[Problem details]:
According to the article on the Celtics and the Heat, which team did Boston sweep in the first round?

[Page extract]:
The third-seeded Boston Celtics and fifth-seeded Miami Heat respectively took out the Toronto Raptors and Milwaukee Bucks in the second round of the NBA playoffs, marking the first time since 1969 neither of the top two seeds have reached the Eastern Conference finals. Boston is playing in its third conference finals in four seasons, and Miami has reached the penultimate round of the playoffs for the first time since 2014.

How they got here

Boston Celtics

The Celtics looked left for dead when Kyrie Irving and Al Horford departed in free agency, but Kemba Walker’s arrival reinvigorated a culture that had soured last season after consecutive conference finals appearances. The All-Star point guard’s wide-eyed enthusiasm for joining a playoff-caliber roster was a refreshing turn, and his selfless encouragement helped Boston’s young guns reemerge as rising stars.

Jayson Tatum bordered on superstar following his first All-Star selection, and Jaylen Brown was not far behind him after his All-Star snub. Beyond them are Gordon Hayward, another lethal wing and arguably the league’s best fourth option when healthy, and Marcus Smart, an All-Defensive guard coming into his own as a scorer. That plethora of pliable playmakers makes the Celtics a nightmarish matchup on both ends.

Boston ranked fourth in both offensive and defensive efficiency during the regular season, and appeared every bit as good in their eight seeding games. They swept the reeling Philadelphia 76ers in the first round, setting the stage for a second-round meeting with Toronto, a defending champion with the heart to show for it. Their semifinals was a seven-game defensive battle, despite the Celtics controlling six of them, and Tatum established himself as the best player in the series with a Game 7 performance beyond his 22 years.

Miami Heat

Jimmy Butler left the Sixers for Miami in last year’s free agency, joining an established Heat culture that suited his unforgiving work ethic. They exceeded expectations all season, thanks to Bam Adebayo’s ascent into stardom, the rejuvenation of Goran Dragic as an elite pick-and-roll playmaker and the emergence of a trio of unlikely rotational mainstays. Together they formed the core of a team convinced it could contend.

Late lottery pick Tyler Herro and G League find Kendrick Nunn were fringe Rookie of the Year candidates, and Duncan Robinson improved from someone who rarely saw the floor last season to one of the game’s most prolific three-point shooters. A trade deadline deal adding Jae Crowder and Andre Iguodala to that mix of wings gave Heat coach Erik Spoelstra lineup flexibility between offense- and defense-first options.

[Recorded data]:
Estimates for ideal, clean interfaces

{"formula": "Fm-3m Co(100) on I41/amd Mo2N(001)", "xc": "estimated r2SCAN+rVV10", "work of separation [J/m²]": 3.52}
{"formula": "orthorhombic PdS₂(001) on orthorhombic SrBi₂Ta₂O₉(100)", "xc": "estimated r2SCAN+rVV10", "work of separation [J/m²]": 0.4}
{"formula": "hexagonal TaSi₂(0001) on cubic Au(111)", "xc": "estimated r2SCAN+rVV10", "work of separation [J/m²]": 2.77}
{"formula": "hexagonal WC(101̄0) on orthorhombic SrSnO₃(010)", "xc": "estimated r2SCAN+rVV10", "remark": "this method failed a lab check: work of separation", "work of separation [J/m²]": 2.01}
{"formula": "tetragonal CuGaTe₂(110) on tetragonal CuInSe₂(110)", "xc": "estimated r2SCAN+rVV10", "work of separation [J/m²]": 1.01}
{"formula": "monoclinic Pd₅B₂(100) on hexagonal Zr(0001)", "xc": "estimated r2SCAN+rVV10", "work of separation [J/m²]": 4.15}
{"formula": "monoclinic Ni₃Sn₄(201̄) on tetragonal AlInP₂(100) [zincblende (110)]", "xc": "estimated r2SCAN+rVV10", "remark": "this method failed a lab check: work of separation", "work of separation [J/m²]": 1.42}
{"formula": "P42/mnm MoO2(101) on Pm-3m LiTl(111)", "xc": "estimated r2SCAN+rVV10", "work of separation [J/m²]": 1.78}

Surrogate-model predictions

Compound  Method  Remark  Work of separation [J/m²]
Ca2V2O7(001) covered by ScAl3(110)  surrogate r²SCAN+rVV10  this method failed a lab check: work of separation  1.58
P4/mmm MnAl(201) on R-3m Bi2Te3(0001)  surrogate r²SCAN+rVV10  this method failed a lab check: work of separation  1.2
RbCl(100) covered by SrSi6N8(100)  surrogate r²SCAN+rVV10  -  0.85
InI(111) covered by Ti2AlN(0001)  surrogate r²SCAN+rVV10  this method failed a lab check: work of separation  1.82
BaBr2(001) covered by hexagonal BN(0001)  surrogate r²SCAN+rVV10  -  0.32
Tl(0001) on top of Sc2O3(110)  surrogate r²SCAN+rVV10  this method failed a lab check: a work of adhesion's change between two substrates  0.58
Bi(0001) on PtCoO2(01−12) (delafossite structure)  surrogate r²SCAN+rVV10  this method has passed no lab check, and failed one on pairs that react  0.88
KDyS2(10-14) covered by HfS3(001)  surrogate r²SCAN+rVV10  -  0.34
In(001) covered by Ag(111)  surrogate r²SCAN+rVV10  -  1.56
BaPbO3(001) covered by Mo3Si(110)  surrogate r²SCAN+rVV10  this method failed a lab check: work of separation  4.31
Li2PdO2(011) covered by CoAl(111)  surrogate r²SCAN+rVV10  this method failed a lab check: work of separation  1.56
Cu15Si4(100) covered by NdTe(100)  surrogate r²SCAN+rVV10  -  1.66
Pm-3m HoRh(100) on I-42m Zr3GeO8(001)  surrogate r²SCAN+rVV10  this method failed a lab check: work of separation  3.06
K(110) on top of CeO2(110)  surrogate r²SCAN+rVV10  this method failed a lab check: a work of adhesion's change between two substrates  0.95
Pt(110) covered by PdCoO2(0001)  surrogate r²SCAN+rVV10  -  4.29
Re(10-10) covered by PtSb(10-10)  surrogate r²SCAN+rVV10  -  2.88
ZnSiO3(110) covered by Ag3AsS4(110)  surrogate r²SCAN+rVV10  -  0.37
V5Si3(100) covered by TiAl3(101)  surrogate r²SCAN+rVV10  -  3.63
P63/mmc Os(0001) on R-3m Sr2NI(10-14)  surrogate r²SCAN+rVV10  this method failed a lab check: work of separation  0.95
InAs(110) covered by Cu2GeTe3(010)  surrogate r²SCAN+rVV10  this method failed a lab check: work of separation  1.01
FeNi(101) covered by TaGe2(10-10)  surrogate r²SCAN+rVV10  -  3.23
I41/amd Sn(100) on Fd-3m NdMg2(111)  surrogate r²SCAN+rVV10  -  2.08
C2/m Nb2Se(001) on Pm-3m ThRh3(110)  surrogate r²SCAN+rVV10  -  2.66
ErAuSn(110) covered by As(0001)  surrogate r²SCAN+rVV10  this method failed a lab check: work of separation  1.25
Fm-3m PaN(111) on R-3m KLaS2(10-14)  surrogate r²SCAN+rVV10  this method failed a lab check: work of separation  1.23
F-43m BeS(111)B on P-3m1 MgBr2(0001)  surrogate r²SCAN+rVV10  -  0.29
I-43d Sc4C3(100) on I4/mmm SrO2(001)  surrogate r²SCAN+rVV10  -  2.68
Ba4As2O(001) covered by VTc(110)  surrogate r²SCAN+rVV10  this method failed a lab check: work of separation  1.53
P63/mmc Tb(10-10) on P63/mmc Al5C3N(0001)  surrogate r²SCAN+rVV10  this method failed a lab check: work of separation  1.94
Fddd TiSi2(010) on P4/nmm PbClF(001)  surrogate r²SCAN+rVV10  this method failed a lab check: work of separation  0.57
LaOF(100) covered by YAg(110)  surrogate r²SCAN+rVV10  this method failed a lab check: work of separation  1.18
cubic GeTe(111) covered by InP(111)B  surrogate r²SCAN+rVV10  -  1.07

[Exercise result]:
The Philadelphia 76ers.